In fact, we had a course for high school students where they learnt how a language guesser works and where they had to change a language guesser. A simplistic method that already works very well is:

* Create an n-gram fingerprint for each language by making a list of character uni-, bi-, and trigrams ordered by their frequency in a text. Retain the (say) 300 most frequent n-grams.

* To categorize a text, create a fingerprint for that text. Then compute for each language the sum n-gram rank differences. If an n-gram does not occur, the difference is the fingerprint size. Finally, pick the language with the lowest sum.

Of course, you can do fancier things, such as training a SVM or logistic regression classifier with n-grams and words as features, etc.

An interesting variation is to be able to distinguish different languages in a text. E.g. a Dutch text with English quotes.

2 comments

"An interesting variation is to be able to distinguish different languages in a text. E.g. a Dutch text with English quotes."

Do you know any interesting work related to the language distinction idea on the same text?

I have never looked into that in detail. These may be some interesting leads:

http://mt-archive.info/IJCNLP-2008-Ehara.pdf http://202.41.85.68/knm-publications/lang_id_jql.pdf

It's easy to write a language guesser, but's not easy to write a good one. Even Google Translate is not prefect (see below).
Great point. Often overlooked by people who only know what I call "drive-by machine learning" (finished an online ML course or something).

There's a multitude of problems with real-world texts that a robust guesser must deal with gracefully: short texts; texts in none of the languages the "guesser" was trained for (is it able to return "none of the above?" or does it return a random one then?); texts in multiple languages (incl. common noun phrases phrases inserted into text in another language); texts with parts repeated multiple times (web pages and blogs in particular are a bitch!), which skews char/word distributions and messes up statistical models etc.

It's the same thing as with spelling correction, really. "But Norvig did it in 1.5 lines of Python!" See "A Spellchecker Used To Be A Major Feat of Software Engineering" at https://news.ycombinator.com/item?id=3466927 Spoiler: it still is, except for "drive-by ML apps".

Often overlooked by people who only know what I call "drive-by machine learning" (finished an online ML course or something).

A bit sour, are we? ;)

The point is that it is an NLP task where it is relatively easy to get good results on general text (see Cavnar and Trenkle). So, it is a fun and satisfying exercise.

Saying there is difficult noisy data is pointing out the obvious ;).

If it's obvious to you, then you're not the target audience of my disclaimer :)

But HN responses to posts like these overwhelmingly suggest it's far from obvious.

  So, it is a fun and satisfying exercise.
I agree. Perhaps you can help evangelize the world of difference between "fun exercise" and a production-ready system (the OP is a paid service).
I agree.

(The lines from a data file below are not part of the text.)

{"compound": "RuPt2AgAl4", "space_group": "R-3m", "method": "DFT-r2SCAN", "volume [Å³/atom]": 14.3}
{"compound": "B2 IrAl", "system": "-0.75% biaxial strain in the (111) plane", "method": "PET-OMat-S (machine-learned potential)", "volume [Å³/atom]": 13.6}
{"compound": "Ir₄Rh₄Zn₄Al₃In", "space_group": "No. 111", "method": "DFT-r2SCAN", "volume [Å³/atom]": 13.8}
{"compound": "TiNb11", "space_group": "Cmmm", "method": "DFT-HSE06", "volume [Å³/atom]": 17.8}
{"compound": "Zr3FeCu", "space_group": "Fmmm", "method": "DFT-PBEsol", "volume [Å³/atom]": 17.9}
{"compound": "Ta8Sn", "space_group": "I4/mmm", "method": "DFT-HSE06", "volume [Å³/atom]": 18.5}
{"compound": "C₅H₅BrNO₄Re", "space_group": "No. 2", "system": "at 2 GPa", "method": "rVV10", "volume [Å³/atom]": 11.2, "measured": "C5H5BrNO4Re (P-1) at ambient pressure: volume 12.58 Å³/atom (293 K, diffraction)"}
{"compound": "MoRh₆Sn", "space_group": "No. 123", "system": "+1% biaxial strain in the (001) plane", "method": "DFT-PBEsol", "volume [Å³/atom]": 14.6}
{"compound": "Hf₂SiGeO₈", "space_group": "No. 51", "method": "DFT-PBEsol", "volume [Å³/atom]": 10.6}
{"compound": "Lu₆AsS₄", "space_group": "No. 63", "method": "DFT-PBEsol", "volume [Å³/atom]": 19.9}
{"compound": "Pt₃AgGa₂", "space_group": "No. 123", "method": "DFT-r2SCAN", "volume [Å³/atom]": 15.2}
{"compound": "HfMoSe₄", "space_group": "No. 8", "method": "rVV10", "volume [Å³/atom]": 23.0}
{"compound": "Sc₃PTe₂", "space_group": "No. 15", "method": "DFT-r2SCAN", "volume [Å³/atom]": 23.3}
{"compound": "C₂₂H₁₂O₂", "space_group": "No. 1", "method": "r2SCAN+D3(BJ)", "volume [Å³/atom]": 9.5}
{"compound": "GeF₄", "space_group": "No. 217", "system": "at 2 GPa", "method": "rev-vdW-DF2", "volume [Å³/atom]": 14.2}
{"compound": "Ca₂Cd₃Cu₂", "space_group": "No. 12", "system": "+0.8% biaxial strain in the (001) plane", "method": "DFT-r2SCAN", "volume [Å³/atom]": 21.9}
{"compound": "CoCuIn", "space_group": "I4mm", "system": "at 8 GPa", "method": "HISS", "volume [Å³/atom]": 13.1}
{"compound": "InGa₂AlP₂N₂", "space_group": "No. 3", "system": "-1% uniaxial strain along [010]", "method": "PET-MAD-S 1.6 (machine-learned potential)", "volume [Å³/atom]": 16.3}
{"compound": "SnGe4Pb7", "space_group": "P3m1", "method": "optB86b-vdW", "volume [Å³/atom]": 28.2}
{"compound": "Cd₅Mg₂Se₇", "space_group": "No. 160", "method": "DFT-PBEsol", "volume [Å³/atom]": 27.6}
{"compound": "Zr₂Ta₂NbCo", "space_group": "No. 12", "system": "+1% uniaxial strain along [001]", "method": "DFT-r2SCAN", "volume [Å³/atom]": 18.7}
{"compound": "YWN₃", "space_group": "No. 12", "method": "DFT-r2SCAN", "volume [Å³/atom]": 14.5}
{"compound": "Ge₆Si₅C₃", "space_group": "No. 8", "system": "-1% uniaxial strain along [001]", "method": "SevenNet-0 (machine-learned potential)", "remark": "doubtful: it relaxed to a cell whose proportions differ from the given one's by over 8%", "volume [Å³/atom]": 16.6}
{"compound": "Pd₃S", "space_group": "No. 63", "system": "+1.5% uniaxial strain along [100]", "method": "DFT-r2SCAN", "volume [Å³/atom]": 15.8}
{"compound": "Co3CuInBi", "space_group": "P3m1", "method": "PET-OMat-S (machine-learned potential)", "volume [Å³/atom]": 14.7}
{"compound": "HfMn₂Sb₂", "space_group": "No. 139", "method": "rSCAN", "volume [Å³/atom]": 20.1}
{"compound": "3R-MoSe2", "space_group": "R3m", "system": "-2% uniaxial strain along [0001]", "method": "r2SCAN+D3(BJ)", "volume [Å³/atom]": 20.1}
{"compound": "SrPbH2O2ClBr", "space_group": "P3m1", "method": "MS1", "volume [Å³/atom]": 19.9}
{"compound": "AlB2-type ScB₂", "method": "TM", "volume [Å³/atom]": 9.9, "measured": "volume 10.08 Å³/atom (diffraction)"}
{"compound": "BaVMnP₂", "space_group": "No. 22", "method": "DFT-r2SCAN", "remark": "not the ground state; doubtful: the cell isn't fully relaxed", "volume [Å³/atom]": 20.7}
{"compound": "HfSn₄Se₁₀", "space_group": "No. 164", "method": "r2SCAN+D3(BJ)", "volume [Å³/atom]": 26.1}
{"compound": "PtAuSn6", "space_group": "R-3", "method": "PET-OMAD-S (machine-learned potential)", "volume [Å³/atom]": 24.6}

Perhaps you can help evangelize the world of difference between "fun exercise" and a production-ready system (the OP is a paid service).

I used to be a bit upset when someone claims to have implemented a state-of-the-art POS tagger, when they just took the dictionary and rules produced by Eric Brill's learner verbatim and apply those. Or worse, they take the first ten rules ;).

Nowadays I just prefer to evolution let do its work. The best or the one with the best marketing wins :).

Liberating approach Daniel!

I'm still in the naive do-it-well phase, but seeing the downvotes, it may be time to join the hipsters. Or at least shut up ;)

It's easy to write a language guesser, but's not easy to write a good one.

Obviously, it is highly domain and text length dependent (as I also mentioned in another comment).

But, e.g. Cavnar and Trenkle obtained a 99.8% accuracy on newsgroup articles in 14 languages using the method outlined above.

There are very few NLP tasks where you can achieve such high accuracy with relatively simple and understandable methods. That's why it is a nice subject for an NLP introduction to e.g. high school students.

I have worked in parsing and generation, where it is difficult to obtain satisfying results with many man years of work on newspaper text, let alone tweets or Youtube comments ;).